The first thing I noticed was the bewildered looks on everyone’s face. I have been to my fair share of careers fairs and it can be overwhelming when you enter a huge hall filled with stalls and smiling faces. It was interesting being on the other side of that, as I knew exactly how they all felt: you have no idea where to start or what to ask. Approaching people and just starting up a conversation seemed to put them at ease and I wish more representatives had done that for me in the past.
It's all about listening, and responding
After a while, I got into the swing of things and the pitch became automatic: asking what they were studying, what job they were looking for, and showing them how easy it was to sign up. It wasn’t long before it became almost script-like. It was when I said the exact same thing to three different people that I realised I needed to make sure I changed it up and spoke to them on a case-by-case basis. Meeting students studying everything from marketing to politics to maths highlighted to me that they all have different needs. Some people were looking for placements, others had no idea what sector they hoped to go into.
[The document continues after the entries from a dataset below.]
crystal & symmetry & case & theory & remark & calculated E_gap [eV] & measured \\
\hline
Rb3NaI8 & Cm & - & vdW-DF3-opt2 & - & 1.29 & - \\
ZnWN₂ & P6₃mc & - & DFT-PBEsol & - & 0.00 & - \\
Cu3Au-type PtCu₃ & - & uniaxially strained by +3% along [110] & hybrid DFT (HSE06) & - & 0.00 & unstrained PtCu3 (ordered L1_2, Pm-3m): band gap 0 eV (metallic, no gap) \\
Cu₂ZnSnSeTe₃ & Cm & +2% isotropic strain within the (001) plane & hybrid DFT (HSE06) & doubtful & 0.51 & - \\
PtO₂ & R3̄m & - & DD-RSH-CAM & - & 3.89 & PtO2 (P-3m1): band gap 1.3 eV (film, optical) \\
VPt₃ & Pm3̄m & uniaxially strained by +1.5% along [001] & HISS & - & 0.00 & - \\
GaZn2Ge & R3m & - & HISS & - & 0.00 & - \\
LiTlRuH₆ & P312 & - & hybrid DFT (HSE06) & - & 1.87 & - \\
NbWTiC₃ & Cm & - & BEEF-vdW & - & 0.00 & - \\
ZrSSe & P3m1 & +3% isotropic strain within the (0001) plane & HSE06+D3(BJ) & - & 1.52 & ZrSSe (P-3m1): band gap 1.46 eV (single crystal, n-type, approximate) \\
Ga₄Al₂P₃As₃ & P4̄m2 & uniaxially strained by +3% along [100] & hybrid DFT (HSE06) & - & 1.85 & - \\
Sr₂Fe₂OS₂Br₂ & I4/mmm & - & hybrid DFT (HSE06) & doubtful & 0.52 & - \\
Mg₂LiAlSe₄ & Cm & - & hybrid DFT (HSE06) & - & 2.87 & - \\
Pb₂AlTaO₆ & Fm3̄m & - & hybrid DFT (HSE06) & - & 3.78 & - \\
Y₂In₂BN₅ & R3̄m & - & HISS & - & 2.53 & - \\
Sb₃AlSe₂S₂Te₂ & Cm & - & M05-2X & - & 3.06 & - \\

Although I knew everything mybrink has to offer and wanted to share that, some people only needed certain services.
Another thing that became apparent fairly quickly was that some people were just there for the freebies. Pens, sweets, tote bags… As long as it was free, they wanted it. They didn’t have any interest in what we were saying and just wanted to grab at the box of pens. Every careers fair has a group of blaggers and they’re not hard to spot. Blank faces and armfuls of stationary… No matter how good your company or your sales pitch, they don’t care. After spending far too much time chatting to two students who didn’t sign up, I learnt that you have to smile and let them crack on with their sweep.
One of the most frequently asked questions I got was if I used mybrink. A lot of people wanted to know more than just what it was and preferred to hear my personal view instead. I was surprised at how important it was for them to know that another student was using the website. As I am regularly on mybrink hunting for jobs, it was so much easier to be able to answer questions about how the site could help them.
The final learning curve was careers events are thirsty work! Talking for over five hours dehydrated me so much and I was gasping by the end. I forgot to drink for most of the day because I was caught up in talking to so many different people from different degrees; time flew by and before I knew it, we were packing up for the day.
Yes, it was tiring, but it was also fun. I loved meeting so many new faces and gaining the valuable experience of representing a professional company.